Religion, as always with this rural community, forms a central theme in its understanding of and engagement with international consciousness. Their primary goal, repeated over and over again, was the conversion of Japan to Christianity.

Correspondence from missionaries in the 1870s made it apparent that Japan remained outside of the Christian world. Two missionary sisters wrote back in the monthly missionary newsletter and bemoaned: “Notwithstanding the beauty and brightness of the Flowery Land, its inhabitants are yet in the darkness and blindness of terrible ignorance.”[7]

Despite its many laudable qualities, in the minds of residents of Holland, Michigan, Japan still needed to be converted to Christianity. Though, in the view of the men and women living in this community, Japan’s laudable culture and recent development suggested that it was on the verge of a massive wave of conversion.

Japanese students at the local academy and college reinforced this narrative. Kimura proclaimed: “I do not say that the European civilized nations are only changing our people’s manner, but its beneficial effects are to turn their minds to the true and glorious ‘way.’  Happy will Japan be, when Christ shall enable her children to bear his crops and follow him.”[8]More succinctly, Ohgimi simply characterized Christianity as “the true cause of civilization.”[9]Because they believed Christianity and civilization went hand in hand, for a rapidly industrializing nation like Japan, it was really just a matter of time before revival swept the nation.

Finding a through line of international consciousness

The emphasis on the conversion of the Japanese is not unique.
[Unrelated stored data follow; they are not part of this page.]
Q: What does ML-r2SCAN+rVV10 with HSE06 band edges give for cubic BaF₂(111) covered by tetragonal Co₂B(211) (remark: this method failed a lab check)?
A: The electron barrier is 3.22 eV.

Q: What does ML-r2SCAN+rVV10 with HSE06 band edges give for C2/m Ni3Sn4(001) on I41/amd TiO2(112) (remark: this method failed a lab check)?
A: The electron barrier is 0.20 eV.

Q: What does ML-r2SCAN+rVV10 with HSE06 band edges give for hexagonal CuAlO₂(112̄0) covered by hexagonal Co(0001) (remark: this method failed a lab check)?
A: The electron barrier is 1.85 eV.

Task: estimate the ML-r2SCAN+rVV10 with HSE06 band edges result for cubic SrTiO₃(100) covered by orthorhombic PdGe(101) (remark: this method failed a lab check).
Answer: electron barrier 0.39 eV

Q: What does ML-r2SCAN+rVV10 with HSE06 band edges give for tetragonal InGaSb₂(100) [zincblende (110)] covered by tetragonal TiAl(110) (remark: this method failed a lab check)?
A: The electron barrier is -0.08 eV.

Q: What does ML-r2SCAN+rVV10 with HSE06 band edges give for rhombohedral MoS₂(0001) covered by 1T-PdTe₂(0001) (remark: this method failed a lab check)?
A: The electron barrier is 0.58 eV.

Q: What does ML-r2SCAN+rVV10 with HSE06 band edges give for rhombohedral AlF₃(101̄4) covered by cubic ScPd₃(100), fit 2 (remark: this method failed a lab check)?
A: The electron barrier is 3.19 eV.

Task: estimate the ML-r2SCAN+rVV10 with HSE06 band edges result for I4/mmm In(101) on Pbam Pb3O4(100) (remark: this method failed a lab check).
Answer: electron barrier 0.05 eV

Q: What does ML-r2SCAN+rVV10 with HSE06 band edges give for orthorhombic ZrSe₂(100) covered by orthorhombic ZrSi(010) (remark: this method failed a lab check)?
A: The electron barrier is 0.28 eV.

Task: estimate the ML-r2SCAN+rVV10 with HSE06 band edges result for cubic SiC₂N₄(100) covered by monoclinic Ni₃Sn₄(100) (remark: this method failed a lab check).
Answer: electron barrier 3.39 eV

Task: estimate the ML-r2SCAN+rVV10 with HSE06 band edges result for cubic AlP(110) covered by fcc Pt(100) (remark: this method failed a lab check).
Answer: electron barrier 0.82 eV

Q: What does ML-r2SCAN+rVV10 with HSE06 band edges give for P-3m1 TiSe2(0001) on P63/mmc Sc2O2S(0001) (remark: this method failed a lab check)?
A: The electron barrier is 2.69 eV.

Q: What does ML-r2SCAN+rVV10 with HSE06 band edges give for zinc-blende MgS(110) covered by 1T'-MoTe₂(001) (remark: this method failed a lab check)?
A: The electron barrier is 2.48 eV.

Task: estimate the ML-r2SCAN+rVV10 with HSE06 band edges result for Cmmm Ta5B6(010) on Fm-3m NaBr(100) (remark: this method failed a lab check).
Answer: electron barrier 1.65 eV

Task: estimate the ML-r2SCAN+rVV10 with HSE06 band edges result for hexagonal AlN(112̄0) covered by hexagonal Ti₂AlC(0001) (remark: this method failed a lab check).
Answer: electron barrier 2.20 eV

Task: estimate the ML-r2SCAN+rVV10 with HSE06 band edges result for Pm-3m YZn(100) on P42/mnm ZnF2(100) (remark: this method failed a lab check).
Answer: electron barrier 0.53 eV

Estimates, from a fitted model

# ML-estimated band gap [eV]
Zn0.98Cu0.02O = 3.22
Ca2MoO3F2 = 1.58
CeRbSe4 = 1.56
ReOSe = 1.02
Y2C3N5.4As0.6 = 3.57
SrMgPF = 2.26
In0.97BGa0.03As2 = 1.02
Cs2LiBi2I3Cl6 = 2.35
K2Zr2Se2O11 = 4.37
Ag2Se4GeZn = 1.61
Zr4GaSe8 = 0.62
CuLiPSe4 = 1.47
Pd2FeF2 = 1.92
Li0.16In1.84Se2.65 = 1.65
Ba4Ge3S9Br2 = 2.86
K2Ba3Se4 = 3.08
RbEuGe0.9Si0.1S4 = 1.76
LuBSbO4Cl = 3.73
Au0.2Ga0.8N = 1.82
CoW0.25S0.75MoO7 = 2.49
Pt0.97Pd0.03C4O2I2 = 2.14
Br0.92O0.08 = 1.90
Ce1.9La0.1O3 = 2.58
K1.8Cs0.2HgC4N4 = 6.60
BiOBr0.4I0.6 = 1.83
BeSiAs2 = 1.70
Mg2Ca2P2O = 2.02
HgO0.93Te0.07 = 1.88
Al0.99H0.01N = 6.12
Na2In2SnS6 = 2.65
ZrO1.8S0.2 = 4.30
Ca4Cd2Si2Sb2O15 = 4.36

Values estimated by a neural network:

With ML-HSE06 with spin–orbit coupling, we obtain for the AlAs₀.₀₆₂₅P₀.₆₈₇₅Sb₀.₂₅/AlAs₀.₈₇₅Sb₀.₁₂₅ interface, (110) orientation, at the in-plane lattice constant of Ge₀.₉Sn₀.₁ (remark: this method failed a lab check) a ΔE_c (second layer relative to the first layer) of 0.2 eV.
With ML-HSE06 with spin–orbit coupling, we obtain for the InAs₀.₃₇₅P₀.₆₂₅/Al₀.₅₆₂₅Ga₀.₄₃₇₅Sb interface, (110) orientation, at the in-plane lattice constant of GaSb (remark: this method failed a lab check) a ΔE_c (second layer relative to the first layer) of 1.2 eV.
Calculations on the In₀.₁₈₇₅Al₀.₈₁₂₅As/In₀.₃₇₅Ga₀.₆₂₅P interface, (110) orientation, at the in-plane lattice constant of GaAs with ML-HSE06 with spin–orbit coupling (remark: this method failed a lab check) yield a ΔE_c (second layer relative to the first layer) of 0.1 eV.
Calculations on the Al₀.₈₇₅Ga₀.₁₂₅As/In₀.₃₁₂₅Ga₀.₆₈₇₅As interface, (001) orientation, at the in-plane lattice constant of InP with ML-HSE06 with spin–orbit coupling (remark: this method failed a lab check) yield a ΔE_c (second layer relative to the first layer) of -0.6 eV.
Calculations on the Al₀.₇₅Ga₀.₂₅P/In₀.₅Al₀.₅P interface, (110) orientation, at the in-plane lattice constant of GaAs with ML-HSE06 with spin–orbit coupling (remark: this method failed a lab check) yield a ΔE_c (second layer relative to the first layer) of 0.2 eV.
With ML-HSE06 with spin–orbit coupling, we obtain for the CdS/Al₀.₃₁₂₅Ga₀.₆₈₇₅As₀.₅₆₂₅Sb₀.₄₃₇₅ interface, (001) orientation, at the in-plane lattice constant of InP (remark: this method failed a lab check) a ΔE_c (second layer relative to the first layer) of 0.7 eV.
Calculations on the Al₀.₇₅Ga₀.₂₅N/Mg₀.₂₅Cd₀.₂₅Zn₀.₅O interface, (0001) orientation, at the in-plane lattice constant of Al₀.₅Ga₀.₅N with ML-HSE06 with spin–orbit coupling (remark: this method failed a lab check) yield a ΔE_c (second layer relative to the first layer) of -1.6 eV.
With ML-HSE06 with spin–orbit coupling, we obtain for Si0.21875Ge0.6875Sn0.09375/Al0.1875Ga0.8125As on GaAs0.1875P0.8125(001) (remark: this method failed a lab check) a ΔE_c (second layer relative to the first layer) of 0.3 eV.
With ML-HSE06 with spin–orbit coupling, we obtain for the In₀.₆₂₅Ga₀.₃₇₅P/In₀.₂₅Ga₀.₇₅As interface, (110) orientation, at the in-plane lattice constant of In₀.₃₇₅Ga₀.₆₂₅Sb (remark: this method failed a lab check) a ΔE_c (second layer relative to the first layer) of -0.3 eV.
Calculations on In0.3125Al0.6875As0.5P0.5/In0.3125Ga0.6875As0.5625P0.4375 on AlAs0.875P0.125(001) with ML-HSE06 with spin–orbit coupling (remark: this method failed a lab check) yield a ΔE_c (second layer relative to the first layer) of -0.2 eV.
With ML-HSE06 with spin–orbit coupling, we obtain for GaAs0.5625Sb0.4375/In0.1875Al0.8125As on In0.25Al0.75Sb(001) (remark: this method failed a lab check) a ΔE_c (second layer relative to the first layer) of 0.5 eV.
Calculations on the Al₀.₅Ga₀.₅As/Al₀.₂₅Ga₀.₇₅As interface, (110) orientation, at the in-plane lattice constant of Ge with ML-HSE06 with spin–orbit coupling (remark: this method failed a lab check) yield a ΔE_c (second layer relative to the first layer) of -0.2 eV.
Calculations on the Cd₀.₂₅Mg₀.₇₅S₀.₈₇₅Se₀.₁₂₅/GaP interface, (001) orientation, at the in-plane lattice constant of GaAs with ML-HSE06 with spin–orbit coupling (remark: this method failed a lab check) yield a ΔE_c (second layer relative to the first layer) of -0.1 eV.
Calculations on the Hg₀.₅₆₂₅Zn₀.₄₃₇₅S/Al₀.₄₃₇₅Ga₀.₅₆₂₅As₀.₆₂₅P₀.₃₇₅ interface, (001) orientation, at the in-plane lattice constant of InP with ML-HSE06 with spin–orbit coupling (remark: this method failed a lab check) yield a ΔE_c (second layer relative to the first layer) of 0.9 eV.
Calculations on the CdSe/Zn₀.₆₂₅Cd₀.₃₇₅S₀.₈₁₂₅Se₀.₁₈₇₅ interface, (001) orientation, at the in-plane lattice constant of ZnSe with ML-HSE06 with spin–orbit coupling (remark: this method failed a lab check) yield a ΔE_c (second layer relative to the first layer) of 0.6 eV.
With ML-HSE06 with spin–orbit coupling, we obtain for the AlSb/GaAs interface, (001) orientation, at the in-plane lattice constant of InP (remark: this method failed a lab check) a ΔE_c (second layer relative to the first layer) of -0.6 eV.
With ML-HSE06 with spin–orbit coupling, we obtain for the InAs₀.₅₆₂₅P₀.₄₃₇₅/In₀.₁₈₇₅Al₀.₃₁₂₅Ga₀.₅Sb interface, (110) orientation, at the in-plane lattice constant of InAs (remark: this method failed a lab check) a ΔE_c (second layer relative to the first layer) of 1.0 eV.
Calculations on the In₀.₁₈₇₅Ga₀.₈₁₂₅Sb/InAs interface, (001) orientation, at the in-plane lattice constant of GaSb with ML-HSE06 with spin–orbit coupling (remark: this method failed a lab check) yield a ΔE_c (second layer relative to the first layer) of -0.8 eV.
With ML-HSE06 with spin–orbit coupling, we obtain for the In₀.₂₅Ga₀.₇₅As/Al₀.₇₅Ga₀.₂₅As interface, (001) orientation, at the in-plane lattice constant of InP (remark: this method failed a lab check) a ΔE_c (second layer relative to the first layer) of 0.6 eV.
Calculations on the In₀.₆₂₅Al₀.₂₅Ga₀.₁₂₅As/In₀.₅₆₂₅Al₀.₄₃₇₅As interface, (001) orientation, at the in-plane lattice constant of InP with ML-HSE06 with spin–orbit coupling (remark: this method failed a lab check) yield a ΔE_c (second layer relative to the first layer) of 0.2 eV.
Calculations on the In₀.₃₇₅Al₀.₃₁₂₅Ga₀.₃₁₂₅As/Cd₀.₆₈₇₅Mg₀.₃₁₂₅S₀.₆₂₅Se₀.₃₇₅ interface, (110) orientation, at the in-plane lattice constant of InP with ML-HSE06 with spin–orbit coupling (remark: this method failed a lab check) yield a ΔE_c (second layer relative to the first layer) of 0.0 eV.
Calculations on the In₀.₇₅Al₀.₂₅As₀.₁₂₅P₀.₈₇₅/GaAs₀.₉₃₇₅P₀.₀₆₂₅ interface, (001) orientation, at the in-plane lattice constant of GaAs with ML-HSE06 with spin–orbit coupling (remark: this method failed a lab check) yield a ΔE_c (second layer relative to the first layer) of -0.1 eV.
With ML-HSE06 with spin–orbit coupling, we obtain for the In₀.₄₃₇₅Ga₀.₅₆₂₅As/In₀.₅₆₂₅Al₀.₃₁₂₅Ga₀.₁₂₅P interface, (110) orientation, at the in-plane lattice constant of Ge (remark: this method failed a lab check) a ΔE_c (second layer relative to the first layer) of 0.5 eV.
Calculations on the ZnTe/Cd₀.₃₇₅Mg₀.₆₂₅Se interface, (110) orientation, at the in-plane lattice constant of Zn₀.₇₅Mg₀.₂₅Te with ML-HSE06 with spin–orbit coupling (remark: this method failed a lab check) yield a ΔE_c (second layer relative to the first layer) of -0.8 eV.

* W3TiNa3O8 (C2/m, No. 12): ML-r2SCAN+U shifted to the HSE06 gap linear absorption coefficient (direct transitions, 589 nm) 3.1 per μm
* SeS2 (C2): ML-r2SCAN+rVV10 shifted to the HSE06 gap linear absorption coefficient (direct transitions, 589 nm) 0.0 per μm
* AlRbFr2Cl6 (Fm-3m, No. 225): ML-r2SCAN shifted to the HSE06 gap+SOC linear absorption coefficient (direct transitions, 589 nm) 0.0 per μm
* ScGa3N4 (Cm): ML-r2SCAN shifted to the HSE06 gap linear absorption coefficient (direct transitions, 589 nm) 0.0 per μm
* Mn3CuF8 (C2/m, No. 12): ML-r2SCAN+U+rVV10 shifted to the HSE06 gap linear absorption coefficient (direct transitions, 589 nm) 0.1 per μm
* B14H19ClO (P2_1/m, No. 11): ML-r2SCAN+rVV10 shifted to the HSE06 gap linear absorption coefficient (direct transitions, 589 nm) 0.0 per μm
* O6H18I4As2Pb (Fmm2): ML-r2SCAN+rVV10 shifted to the HSE06 gap linear absorption coefficient (direct transitions, 589 nm) 0.0 per μm
* Bi5Ag3P6 (P-3, No. 147): ML-r2SCAN shifted to the HSE06 gap linear absorption coefficient (direct transitions, 589 nm) 53.3 per μm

This appeal to conversion occurred with the Chinese and will appear again throughout this series as men and women in this community think about engagement with people living in India, South Africa, and among Native American tribes. It is, I would argue, the through line of much of the international consciousness of this community.

Its consistency, though, proves illuminating. These folks have nuanced (though deeply flawed) visions of international communities. They distinguish between China, Korea, and Japan and characterize the people and cultures of these countries in markedly different ways. They know people who are from these nations or have lived for years in these places. Nevertheless, as we have seen in this series and as we will continue to see, even with diverse understandings different international contexts, they continue to return to a perceived need for Christianity as a defining feature of their international vision in nearly every case.

[1]Frances Phelps Otte, “Hope’s First Japanese Students,” H88-0116. Otte, Frances Phelps (1860-1956). Papers, 1882-1957. Box 1, Joint Archives of Holland.

[2]These are particularly apparent in Ohgimi and Kimura’s contributions to Hope College’s student journal Excelioraduring the years 1874-75.

[3]Missionary memoir in H.V.S. Peeke, Sketch of the Japan Mission (New York: Board of Foreign Missions of the Reformed Church in America, 1922), 5.

[4]Mito Ohgimi, “Foreign Correspondence, Yedo,” Excelsiora 4, No. 11 (April 1874), Excelsiora Collection, JAH.

[5]Kumaji Kimura, “The Chinese Student,” Excelsiora 4, No. 6 (February 1874), Excelsiora Collection, JAH.

[6]Albertus Pieters, “Quarterly Newsletter,” July 10, 1894. W88-060, John H. Karsten Papers, Box 1.

[7]Elizabeth and Mary Farrington, “Nagasaki,” Missionary Monthly Vol. 1. No. 12, (March 15, 1879), 95.

[8]Kumaji Kimura, “Social Manners in Japan,” Excelsiora 4, No. 4 (December 1873), Excelsiora Collection, JAH.

[9]Motoichiro Ohgimi, “Races of Men,” Excelsiora 5, No. 9 (March 1875), Excelsiora Collection, JAH.